11. The method of claim 10 further comprising:

generating, using the trained scene synthesis model, a mesh of the scene, wherein generating the mesh comprises:

generating an initial mesh in the first reference frame; and

generating the mesh by mapping vertices in the initial mesh from the first reference frame to the world reference frame of the simulator; and

providing the mesh to the simulator for use in modeling collisions when updating the state of the simulation.

12. The method of claim 1, wherein the observation further comprises data from a gyroscope of the robot, an accelerometer of the robot, or both.

13. The method of claim 2, wherein training the policy neural network comprises:

training the policy neural network through reinforcement learning with domain randomization.

14. The method of claim 1, wherein the scene synthesis model is a Neural Radiance Field (NeRF) model.

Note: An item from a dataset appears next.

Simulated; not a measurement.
{"formula": "Ag5AuGa2", "space_group": "Immm", "property": "orbital make-up of the electronic states", "method": {"name": "r²SCAN, with Löwdin's projections of the states", "program": "our DFT code", "known_error": "In our tests on 61 crystals, our DFT code and VASP agreed within 0.05 eV on a centre and 1 point on a share nine times in ten, but another choice of orbitals often changes a share by 10 to 60% of itself, and typically moves a centre by 0.1 eV, or by 0.3 for an early metal's d and 0.7 for a metal's p."}, "notes": ["Our DFT code projects the states on free atoms' orbitals, made orthogonal by Löwdin's method, and our own script averages over energy, so counts and shares are approximate.", "A shell's centre is the mean energy of the middle 80% of its filled states, over all its element's atoms, and its marks are the means around their 10% and 90% points. Its count includes its share of the bonds, so a formally empty shell has one too.", "Energies are from the Fermi level, and states are counted down to −12 eV, or −17 for Ga 4s and Ga 4p. A shell may have gaps between its marks, so its centre is a mean and needn't be a level. Weight in a distant band can pull a mark far out, and the centre too.", "Densities of states are of both spins, and are converged to about 5%, except beside narrow peaks and in dips. Those at the Fermi level are averaged over about 0.1 eV, so beside a steep edge they take in its tail.", "The rest of the states lies in shells that aren't named, such as most elements' outer s, or in no orbital, as between the atoms. Most metals' empty p shells aren't projected on, so their neighbours' counts and shares take in part of that weight.", "These states are calculated without spin–orbit coupling, which would split Au 5d."], "structure": {"cell": {"a": 2.898, "b": 8.977, "c": 10.465}, "sites": [["Ag", "2a", 0, 0, 0], ["Ag", "8l", 0, 0.2685, 0.3676], ["Au", "2d", 0.5, 0, 0.5], ["Ga", "4i", 0, 0, 0.2628]], "relaxed_in": "r²SCAN", "starting_structure": "a calculated one from the Alexandria database"}, "values": {"filled_shells": {"Ag 4d": {"electrons_per_atom": 9.8, "centre_eV": -5.09, "lower_mark_eV": -6.4, "upper_mark_eV": -3.7}, "Au 5d": {"electrons_per_atom": 9.7, "centre_eV": -4.53, "lower_mark_eV": -6.1, "upper_mark_eV": -3.1}, "Ga 4s": {"electrons_per_atom": 1.4, "centre_eV": -6.44, "lower_mark_eV": -9.4, "upper_mark_eV": -1.3}, "Ga 4p": {"electrons_per_atom": 2.5, "centre_eV": -3.78, "lower_mark_eV": -7.4, "upper_mark_eV": -0.6}}, "states_at_the_fermi_level_per_eV_per_atom": 0.29, "mean_states_per_eV_per_atom_in_ranges_from_the_fermi_level": {"−1.5 to 0 eV": 0.29, "−0.3 to 0 eV": 0.27, "0 to 0.3 eV": 0.27, "0 to 1.5 eV": 0.25}, "shares_at_the_fermi_level_percent": {"Ga 4p": 38, "Ag 4d": 11, "Ga 4s": 10, "Au 5d": 4, "the rest": 36}, "states_at_the_fermi_level_per_eV_per_atom_of_its_element": {"Ag 4d": 0.052, "Au 5d": 0.094, "Ga 4s": 0.12, "Ga 4p": 0.44}}, "ground_state": {"method": "r²SCAN", "program": "our DFT code", "energy_above_hull_meV_per_atom": 79, "magnetic_order": "none"}, "notes_on_the_results": {"notes": ["Within 1.5 eV of the Fermi level the density of states, per eV and atom and averaged over about 0.1 eV, is highest (0.30) at −0.70 eV. Within 1.5 eV of the Fermi level it is lowest (0.24) at +0.65 eV."]}, "run_times": {"this_property": ["Our DFT code, r²SCAN single point with density of states (8 atoms, 13×13×13 k-mesh, 24×24×24 k-mesh for the density of states): 2.1 min on 16 vCPUs (AMD EPYC)."]}}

15. The method of claim 1, wherein the camera that captured the plurality of images is different from the robot camera, wherein the camera data further comprises camera parameters that specify intrinsics of the camera that captured the plurality of images, wherein the scene input further comprises input camera parameters that specify intrinsics of an input camera that the synthetic image generated by the scene synthesis machine learning should match, and wherein generating, from synthetic images generated by the scene synthesis machine learning model, observations of scenes in a simulation of the environment being interacted with by a model of the robot comprises:

generating each of the observations by providing scene inputs that include input camera parameters that specify intrinsics of the robot camera instead of intrinsics of the camera that captured the plurality of images.

16. A system comprising:

one or more computers; and

one or more storage devices communicatively coupled to the one or more computers, wherein the one or more storage devices store instructions that, when executed by the one or more computers, cause the one or more computers to perform operations comprising:

generating, from synthetic images generated by the scene synthesis machine learning model, observations of scenes in a simulation of the environment being interacted with by a model of the robot.

17. One or more non-transitory computer storage media storing instructions that when executed by one or more computers cause the one or more computers to perform operations comprising:

generating, from synthetic images generated by the scene synthesis machine learning model, observations of scenes in a simulation of the environment being interacted with by a model of the robot.

18. The system of claim 16, wherein obtaining the plurality of images comprises:

obtaining a video of the scene in the real-world environment; and

selecting, as the plurality of images, a plurality of the video frames from the video.

19. The system of claim 18, the operations further comprising:

determining the camera data for each of the plurality of images using Structure-from-Motion (SfM).

20. The system of claim 16, wherein generating the training data for training the policy neural network comprises:

controlling the model of the robot in the simulation of the environment using the policy neural network at each of a plurality of time steps, comprising, at each time step:

obtaining, from a simulator, an input camera viewpoint based on a location of the robot camera at the time step within a state of the simulation of the real-world environment at the time step;

generating, using the scene synthesis model, a synthetic image of the scene from the input camera viewpoint;

generating an input image for the time step from at least the synthetic image of the scene;

processing an observation comprising the input image using the policy neural network to generate a policy output;

selecting an action using the policy output; and

providing, to the simulator, the selected action for use in controlling the model of the robot to update the state of the simulation; and

generating a respective training example for each of the time steps that comprises the observation for the time step and the selected action for the time step.